Quite the contrary to my expectation, when I switch from list to deque, the speed slowed down a lot.


Solution

  • To your title question: Yes, they do.

    To your hypothetical sorted set implementation question: No, you can't.

    One, you're mistaken on the implementation of deque; it's not a plain "item per node" linked list, it's a block of items per node (64 on the CPython reference interpreter, though that's an implementation detail). And aside from the head and tail blocks, internal blocks are never left empty, so insertion midway through the deque isn't particularly cheap, it still has to move a bunch of stuff around. It's not O(n) like a mid-list insertion, as it takes advantage of some efficiencies in rotation to rotate, append to one side or the other, then rotate back, but it's a far cry from insertion at a known point in a linked list, remaining O(n) (though with large constant divisors thanks to shuffling whole blocks being cheaper than moving each of the individual items).
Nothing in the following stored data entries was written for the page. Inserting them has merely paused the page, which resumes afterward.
We ran r²SCAN on Sc-site Zr (6-fold site) in Sc3Cu4Ge4 (C2/m) (site fraction 1/9) and found that its cell length a is 7.641 Å, its unit cell dimension b is 13.26 Å, its c lattice constant is 4.007 Å, its mean distance between the dopant and its 6 nearest neighbours is 2.846 Å and its relative change in volume per atom is -0.159 %.
We ran revTPSS on Sn substituting for Al (site 2 of 2) in ScAl2GaO6 (R3) (1 in 8) and found that its calculated widest gap in the density of states around EF is 2.919 eV and its calculated occupied-unoccupied gap is 0.000 eV.
We ran GGA-PBEsol on a neutral H interstitial in ScAgH4Cr2O10 (P-1) (36-atom cell) and found that its total spin moment ms of the cell is 1 Bohr magnetons.
We ran r²SCAN on ordered BePbP0.5As1.5 (C2) and found that its atomic volume is 22.7 Å³ per atom.
When FeSi2 (Cmce) is calculated with PBEsol+DMFT, the maximum long-time d-shell magnetic moment in the paramagnetic phase is 0.000 Bohr magnetons and the largest instantaneous d-shell moment m_inst is 1.554 Bohr magnetons.
When Co4Ni(010) surface (Immm) (7.0 Å thick layer) is calculated with rVV10, the average DOS within approximately ±0.2 eV of the Fermi level is 1.176 states/eV per atom, the spin polarisation in the vicinity of the Fermi level is -71.44 % and the largest atomic spin magnetic moment is 1.796 Bohr magnetons.
When a neutral vacant Al site (next to 3 Al, 8 Cu and 1 Ga) in Cu7GaAl4 (P-1) (24-atom supercell, referenced to the pure elements) is calculated with r²SCAN (remark: doubtful), the formation energy is 1.05 eV.
When the neutral K self-interstitial in KGeVCl6 (P312) (27-atom supercell, referenced to the pure elements) is calculated with WC (remark: doubtful: it includes the strain energy of another functional's geometry), the formation energy is -2.02 eV.
In experiments on Cu2MnSiS4 (orthorhombic, Pmn21), the density is 3.7431 g/cm³ (calculated from X-ray cell). We ran HSE on Cu2MnSiS4 (I-42m) and found that its cell length a is 5.391 Å, its c lattice constant is 10.36 Å, its ρ is 3.731 g/cm^3, its average nearest-neighbor distance is 2.225 Å and its average distance between Cu and its 4 nearest neighbours is 2.323 Å.
When potassium aurate (Cmcm) is calculated with r²SCAN, the calculated energy gap is 1.88 eV.
When N-site O (site 1 of 3) in Al5BN3As3 (P3m1) (site fraction 1/12) is calculated with mBEEF (remark: doubtful: it includes the strain energy of another functional's geometry), the substitution energy is -0.77 eV.
We ran DFT-LDA on the (010) surface of MgZrNi2 (Amm2) (10.1 Å film) and found that its average DOS within approximately ±0.2 eV of the Fermi level is 0.815 states/eV per atom.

    Two, each lookup in a deque is O(n), not O(1) like a list; it has a constant divisor of 64 as stated previously, and it's drops to O(1) near either end of the deque, but it's still O(n) in general, which scales poorly for large deques. bisect searches are O(log n) under the assumption that indexing the sequence is O(1); for a deque, they'd be O(n log n), as they'd perform log n O(n) indexing operations. This matches your results from testing; bisect+deque is significantly worse.
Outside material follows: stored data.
{"formula": "Mo2 Pd1 Ru1", "sg": "I4/mmm", "xc": "DFT-r2SCAN", "absorption of a small sphere in water (400 to 700 nm) [μm²/μm³]": 7.4, "absorption of a small sphere in water (700 to 1350 nm) [μm²/μm³]": 2.9}
{"formula": "Bi2 In2 P1 Sr2", "sg": "C2/m", "xc": "r2SCAN+rVV10", "absorption of a small sphere in water (400 to 700 nm) [μm²/μm³]": 19, "absorption of a small sphere in water (700 to 1350 nm) [μm²/μm³]": 4.8}
{"formula": "Ir1 Pt5 Sc6", "sg": "Cmmm", "xc": "DFT-r2SCAN", "absorption of a small sphere in water (400 to 700 nm) [μm²/μm³]": 31, "absorption of a small sphere in water (700 to 1350 nm) [μm²/μm³]": 5.3}
{"formula": "Ag3 Al6 Zn2", "sg": "R-3m", "xc": "DFT-r2SCAN", "absorption of a small sphere in water (400 to 700 nm) [μm²/μm³]": 6.4, "absorption of a small sphere in water (700 to 1350 nm) [μm²/μm³]": 1.3}
{"formula": "Ag1 Cu1 Zn6", "sg": "Pmm2", "xc": "DFT-r2SCAN", "absorption of a small sphere in water (400 to 700 nm) [μm²/μm³]": 9.3, "absorption of a small sphere in water (700 to 1350 nm) [μm²/μm³]": 5.0}
{"formula": "CrB-type PrNi", "xc": "DFT-r2SCAN", "absorption of a small sphere in water (400 to 700 nm) [μm²/μm³]": 14, "absorption of a small sphere in water (700 to 1350 nm) [μm²/μm³]": 4.8}
{"formula": "Mn1 Nb1 Ru1 Zn1", "sg": "F-43m", "xc": "DFT-r2SCAN", "absorption of a small sphere in water (400 to 700 nm) [μm²/μm³]": 8.8, "absorption of a small sphere in water (700 to 1350 nm) [μm²/μm³]": 3.6}
{"formula": "Au6 Nb1 Pd2", "sg": "C2/m", "xc": "DFT-r2SCAN", "absorption of a small sphere in water (400 to 700 nm) [μm²/μm³]": 10, "absorption of a small sphere in water (700 to 1350 nm) [μm²/μm³]": 4.0}
{"formula": "Ag4 Ge2 Sr3", "sg": "C2/m", "xc": "DFT-r2SCAN", "absorption of a small sphere in water (400 to 700 nm) [μm²/μm³]": 33, "absorption of a small sphere in water (700 to 1350 nm) [μm²/μm³]": 5.4}
{"formula": "V6IrAs", "sg": "Pm-3", "xc": "DFT-r2SCAN", "absorption of a small sphere in water (400 to 700 nm) [μm²/μm³]": 9.5, "absorption of a small sphere in water (700 to 1350 nm) [μm²/μm³]": 2.4}
{"formula": "Au6 Pd1 Zn8", "sg": "R-3", "xc": "DFT-r2SCAN", "absorption of a small sphere in water (400 to 700 nm) [μm²/μm³]": 21, "absorption of a small sphere in water (700 to 1350 nm) [μm²/μm³]": 2.6}
{"formula": "Au1 Cu1 Sn2 Sr1", "sg": "I-4m2", "xc": "DFT-r2SCAN", "absorption of a small sphere in water (400 to 700 nm) [μm²/μm³]": 15, "absorption of a small sphere in water (700 to 1350 nm) [μm²/μm³]": 10}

    Java's TreeMap isn't implemented in terms of binary search and a linked list in any event; linked lists are no good for this, since ultimately a full binary search must traverse back and forth enough that it does O(n) total work, even if it only has to compare against O(log n) elements. A tree map needs a tree structure of some sort, you can't just fake it with a linked list and a good algorithm.
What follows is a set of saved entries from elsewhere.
Calculations on V substituting for Ti in Y2TiInN (P4/mmm) (16.7% V) with LDA yield a mean density of states in a window of roughly ±0.4 eV centred on EF of 0.745 states/eV per atom, a spin polarisation near the Fermi level of 5.26 %, a total spin magnetic moment of the cell of 6.192 μB and a highest spin moment of any atom of 1.817 μB.
With MACE-MPA-0 (machine-learned potential), we obtain for monoclinic Al3Ga2O8 (C2/m, #12) (remark: without LO-TO splitting) a highest Γ-point phonon frequency of 705 cm⁻¹.
With GGA-PBEsol, we obtain for K substituting for Sr (16-fold site) in Sr3Ag11 (C2/m) (1 in 6) a length of lattice vector a of 14.32 Å, a b-axis lattice constant of 9.829 Å, a cell parameter along the c axis of 4.602 Å, an average distance from the impurity site to the 16 nearest atoms of 3.399 Å and a lattice volume change on a per-atom basis of 0.145 %.
Calculations on Ti2ZnGe3 (Amm2) with r²SCAN yield a volume of 15.7 Å^3/atom.
Calculations on the (11-20) surface of Y3C2 (P-3m1) (7.2 Å film) with GGA-PBEsol yield a γ_surf of 1.48 J/m2.
Calculations on the (010) surface plane of monoclinic ordered Hg0.5Zn0.5Se (Cm, #8) (slab thickness = 10.3 Å) with HSE yield an electron affinity (EA) of 4.31 eV.
Calculations on I substituting for Te (I_Te) (site 1 of 3) in monoclinic zirconium tritelluride (P21/m, #11) (1 of 24 replaced) with rev-vdW-DF2 yield a mean density of states in a window of roughly ±0.4 eV centred on EF of 0.302 states/eV per atom.
Calculations on the (100) surface plane of tetragonal Ga2CuAsTe2 (I-4m2, #119) (slab thickness = 4.2 Å) with MS0 yield a calculated bandgap of 0.37 eV.
With GGA-PBEsol, we obtain for a neutral I-on-Cl antisite in Rb2ThCl2I4 (C2/m) (36-atom cell) a calculated largest gap near EF of 3.122 eV and a calculated gap between the highest occupied and lowest unoccupied levels of 3.122 eV.
Calculations on a neutral vacancy on the S sublattice (V_S) (site 2 of 3) in monoclinic W2NbS3Te3 (Cm, #8) (pure-element reservoirs, 27-atom supercell) with vdW-DF3-opt2 (remark: doubtful: it includes the strain energy of another functional's geometry) yield an E_f of 3.27 eV.
Calculations on cubic Mo3Ti (Fm-3m, #225) with EAM (force field) yield a volume of 16.0 Å^3/atom.
With HSE, we obtain for rhombohedral AcOH (R-3m, #166) a calculated bandgap of 4.44 eV.
With PET-MAD-S 1.6 (machine-learned potential), we obtain for a neutral Sb-on-As antisite defect (Sb_As) in trigonal In3As2Sb (P-3m1, #164) (pure-element reservoirs, 24-atom supercell) an E_f of 0.33 eV.
With HSE, we obtain for orthorhombic HfAgYS4 (Imma, #74) a ΔEf of -1.66 eV/atom.
Calculations on neutral interstitial Cl (Cl_i) in monoclinic AlSCl (P21/m, #11) (48-site supercell) with r²SCAN+D3(BJ) (remark: doubtful) yield a total spin magnetic moment of the cell of 0.000 μB and a highest spin moment of any atom of 0.000 μB.
With r²SCAN+SOC, we obtain for AlB2-type ScB2 (P6/mmm) a mean density of states in a window of roughly ±0.4 eV centred on EF of 0.265 states/eV per atom.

    Built-in alternatives include:

    1. insort of a normal list: Sure it's O(n) overall, but the expensive part (finding where to insert) is O(log n), and it's only the "make room" step that's O(n), and it's a really cheap O(n) (basically a memcpy). Not acceptable for truly huge lists, but you'd be surprised how large a list you'd need before the overhead was noticeable against Python's slowness.
    2. Delayed, buffered sorting: If lookups are infrequent, but insertions are common, defer the sort until needed to minimize the number of sorting operations; just append the new elements to the end without sorting and set a "needs sorting" flag, and re-sort before a lookup when the flag is set. The TimSort algorithm does very well when the input is already mostly sorted (much closer to O(n) than a general purpose sort without optimizations for partially sorted typically can do), so it may be fine.
    3. If you only need the smallest element at any given time, the heapq module can do that with true O(log n) insertions and removals, and gets the minimum with O(1) (it's always index 0).
    4. Use a sqlite3 database (possible via shelve), indexed as appropriate; sqlite3 indices default to using a B-tree, meaning queries ordered using the index key(s) get the results back in sorted order "for free".

    Otherwise, you'll have to install a third-party module that provides a proper sorted set-like type.